Autor: |
Chacón KN; Línea de Investigación en Química Computacional, Grupo de Investigación GIFUJ, Departamento de Química, Facultad de Ciencias, Pontificia Universidad Javeriana, 110231 Bogotá, Colombia., Espinal JF; Química de Recursos Energéticos y MedioAmbiente, Instituto de Química, Facultad de Ciencias Exactas y Naturales, Universidad de Antioquia UdeA, Calle 70 No. 52-21, 050010 Medellín, Colombia., Montero-Campillo MM; Departamento de Química, Módulo 13, Facultad de Ciencias and Institute of Advanced Chemical Sciences (IadChem), Universidad Autónoma de Madrid, Campus de Excelencia UAM-CSIC, Cantoblanco, 28049 Madrid, Spain., Yáñez M; Departamento de Química, Módulo 13, Facultad de Ciencias and Institute of Advanced Chemical Sciences (IadChem), Universidad Autónoma de Madrid, Campus de Excelencia UAM-CSIC, Cantoblanco, 28049 Madrid, Spain., Mejía SM; Línea de Investigación en Química Computacional, Grupo de Investigación GIFUJ, Departamento de Química, Facultad de Ciencias, Pontificia Universidad Javeriana, 110231 Bogotá, Colombia. |
Abstrakt: |
Considering that a molecular-level understanding of the azeotropic ethanol-water system can contribute to the search of new methodologies and/or modifications of industrial separation methods, this study tries to provide some clues to understand why azeotropes should be expected for ethanol, but not for methanol. Our exploration of the potential energy surface of (ethanol) 6 -water heteroheptamers, carried out at the B3LYP-D3/6-311++G(d,p) level, shows these heteroclusters to exhibit a cyclic structure where the cooperativity effects between the OH···O HBs is a fundamental ingredient. An analysis of this cooperativity clearly indicates that ethanol-water systems will exhibit a similarly high stability as the heterocluster size approaches the azeotrope. However, a similar behavior should not be expected for the methanol-containing analogues.

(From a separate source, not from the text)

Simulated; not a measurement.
{"material": "amorphous Si₅₆Al₃₇Zr₇ oxynitride with 6% N", "nominal_atomic_percent": {"Al": 13.4, "N": 3.83, "O": 59.97, "Si": 20.27, "Zr": 2.53}, "how_its_cells_were_made": "The learned potential PET-MAD-S 1.6 cooled 6 melts of about 100 atoms (starting temperature 3700 to 4300 K) at 82 to 95 K/ps, with its pressure corrected to DFT's, to 45% of their starting temperature, and then to 300 K in a few ps. VASP, in r²SCAN+rVV10 without spin, then relaxed each glass's atoms and volume at 0 K. Springs kept the hot anions from pairing. So fast a quench leaves more disorder than a real glass has, and the composition may really crystallise or unmix.", "cell": "Number 3 of 6. One cell's values scatter about the glass's.", "atoms_in_the_cell": {"Al": 12, "N": 4, "O": 58, "Si": 20, "Zr": 3}, "structure": {"method": "A learned potential's quench, last relaxed in r²SCAN+rVV10 by our DFT code.", "cubic_cell_side_angstrom": 10.586, "positions_angstrom": {"Al": [[5.51, 8.39, 5.7], [2.75, 3.39, 0.2], [0.37, 4.66, 3.72], [5.71, 8.08, 8.87], [8.12, 9.89, 10.3], [8.78, 3.91, 6.26], [8.54, 7.79, 5.16], [9.02, 2.07, 1.18], [5.66, 2.69, 5.65], [1.52, 3.3, 5.84], [6.3, 1.45, 2.68], [2.09, 9.71, 1.96]], "N": [[9.18, 3.51, 10.58], [8.67, 4.71, 8.05], [2.29, 3.9, 7.52], [0.25, 0.18, 7.11]], "O": [[3.36, 6.54, 6.16], [4.84, 4.97, 7.56], [2.48, 0.83, 8.6], [5.23, 0.15, 2.18], [8.53, 6.73, 6.48], [3.98, 3.55, 9.6], [10.54, 0.85, 4.4], [3.14, 10.06, 6.73], [4.7, 9.06, 4.31], [6.65, 6.71, 8.46], [2.14, 1.69, 5.97], [6.41, 8.37, 2.39], [5.94, 0.75, 5.98], [10.5, 1.64, 1.92], [5.45, 0.75, 9.55], [9.06, 2.14, 8.24], [4.72, 4.33, 5.1], [3.33, 4.17, 1.68], [7.0, 4.95, 2.98], [8.59, 10.21, 8.69], [2.13, 0.57, 2.93], [2.32, 1.78, 0.42], [7.25, 3.25, 5.91], [1.4, 5.05, 5.16], [8.53, 0.5, 6.03], [7.93, 6.69, 0.83], [9.23, 4.33, 4.5], [9.54, 7.08, 3.85], [1.14, 3.02, 3.88], [10.49, 3.53, 6.61], [5.83, 6.7, 5.67], [5.78, 2.5, 1.23], [5.43, 2.46, 3.85], [10.36, 6.19, 0.28], [7.2, 8.98, 5.32], [0.95, 6.4, 7.38], [2.72, 6.6, 0.75], [5.51, 9.05, 7.4], [6.69, 8.76, 10.33], [7.73, 0.96, 0.42], [3.76, 8.72, 1.8], [9.89, 9.09, 5.06], [9.08, 7.26, 9.0], [8.02, 2.61, 2.58], [1.37, 7.63, 5.01], [0.13, 0.86, 9.72], [9.3, 8.86, 0.5], [1.15, 4.21, 10.46], [3.98, 5.99, 3.14], [1.91, 9.82, 0.24], [6.84, 2.96, 9.4], [1.29, 5.66, 2.64], [7.33, 0.42, 3.68], [4.62, 2.44, 7.19], [0.86, 8.73, 2.69], [9.78, 4.49, 2.23], [4.11, 8.24, 9.59], [5.29, 6.78, 0.72]], "Si": [[8.36, 4.11, 3.11], [1.94, 0.52, 7.03], [1.72, 0.64, 10.09], [4.71, 5.64, 6.09], [6.27, 1.84, 10.42], [9.77, 0.67, 8.4], [8.15, 6.36, 8.0], [10.29, 4.61, 0.63], [2.77, 5.69, 2.11], [8.38, 3.38, 9.08], [10.02, 0.05, 5.63], [6.64, 7.61, 1.0], [9.23, 7.32, 0.02], [0.86, 1.51, 3.22], [3.9, 3.72, 8.01], [1.77, 6.42, 5.98], [0.22, 8.09, 3.97], [7.22, 0.07, 5.21], [3.9, 7.65, 0.47], [5.08, 9.28, 2.78]], "Zr": [[4.68, 0.36, 7.69], [5.1, 4.28, 2.98], [0.62, 4.66, 8.24]]}}, "density": {"method": "The volume that VASP's r²SCAN+rVV10 gave after the learned potential's quench.", "known_error": "It was 4% from the measured density (root mean square) in 45 oxide glasses and dense films.", "g_per_cm3": 3.0}, "thermal_conductivity": {"method": "Calculated by the harmonic theory of Allen and Feldman, in r²SCAN+rVV10 without spin, by our plane-wave PAW DFT code. That relaxed the cell's atoms again at its volume, to 0.003 eV/Å, and found its force constants by perturbation theory, at 500 eV and Γ. They were interpolated to 4×4×4 wavevectors, with the long-ranged forces of the Born charges. A mode's diffusivity sums its couplings to the others by the heat flux, and we gave that sum's delta function a Gaussian's standard deviation of 1.5 meV, which is four spacings of the lower half of the modes. The modes have Bose–Einstein statistics, and the structure is frozen at every temperature. Anharmonicity, the long free paths of sound waves, any electrons' heat and a film's interfaces are left out.", "known_error": "It usually reads low, and it failed its check on films. For about 55 bulk oxide glasses at room temperature, it gave a median 0.8 of the measured value, and 0.65 to 1.1 for eight in ten. About a quarter of those were measured as diffusivities, which we multiplied by our own heat capacities. For 19 oxide and nitride films the median was 0.8 too, but that range was 0.5 to 1.6, and it predicted the changes between one laboratory's films no better than assuming none. In–Zn and In–Ga–Zn oxides read 0.45 to 0.75, and no oxide of Hf or Zr could be checked. Other temperatures are nearly unchecked, and the cold values can be much lower still, as Si₃N₄'s was at 100 K.", "at_300_k_w_per_m_k": 0.913, "along_x_y_and_z_at_300_k_w_per_m_k": [0.831, 0.903, 1.0], "by_temperature_w_per_m_k": {"100 K": 0.408, "150 K": 0.595, "200 K": 0.733, "250 K": 0.836, "300 K": 0.913, "400 K": 1.02, "500 K": 1.08, "600 K": 1.12}}, "dielectric_response": {"method": "Perturbation theory in r²SCAN+rVV10 by our DFT code, on a shifted 2×2×2 mesh, with the ions' part from the harmonic modes at Γ. One soft mode can dominate that part in a cell.", "known_error": "These weren't themselves checked against measurements. In 356 oxide cells both constants were a median 2% above those of a method in VASP, whose static constant erred by about 25% against measured oxides. That one was 1.6 to 1.8 times too high for five of nine films with much La or Zr, and only 0.4 to 0.6 of the four highest measured constants, those of Nb₂O₅, SrTa₂O₆, LaLuO₃ and a bismuth borate.", "electronic_dielectric_constant": 2.76, "static_dielectric_constant": 6.65, "mean_born_charges_e": {"Al": 2.81, "N": -2.14, "O": -1.76, "Si": 3.22, "Zr": 4.24}}, "run_times": ["r²SCAN+rVV10 relaxation, perturbation theory with a field and Allen–Feldman sums in our DFT code (97 atoms): 347 s on 16 vCPUs (AMD EPYC)."]}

A comparison between (ethanol) 7 , (ethanol) 6 -water, (methanol) 7 , and (methanol) 6 -water shows the ethanol-containing systems to be significantly more stable than the methanol-containing analogues. This result is probably due to the fact that the OH···O HBs are weaker than those found between ethanol molecules. However, our atoms in molecule (AIM) and noncovalent interaction (NCI) analyses unambiguously show that important contributors to the enhanced stability of the ethanol-containing clusters are the secondary van der Waals interactions between ethyl groups, which are not observed between methyl groups. Hence, while the formation of stable azeotropes is expected for the case of ethanol, for the methanol-containing analogues, the relative stability of the clusters is significantly smaller, and its formation is accompanied by an increase of the free energy. |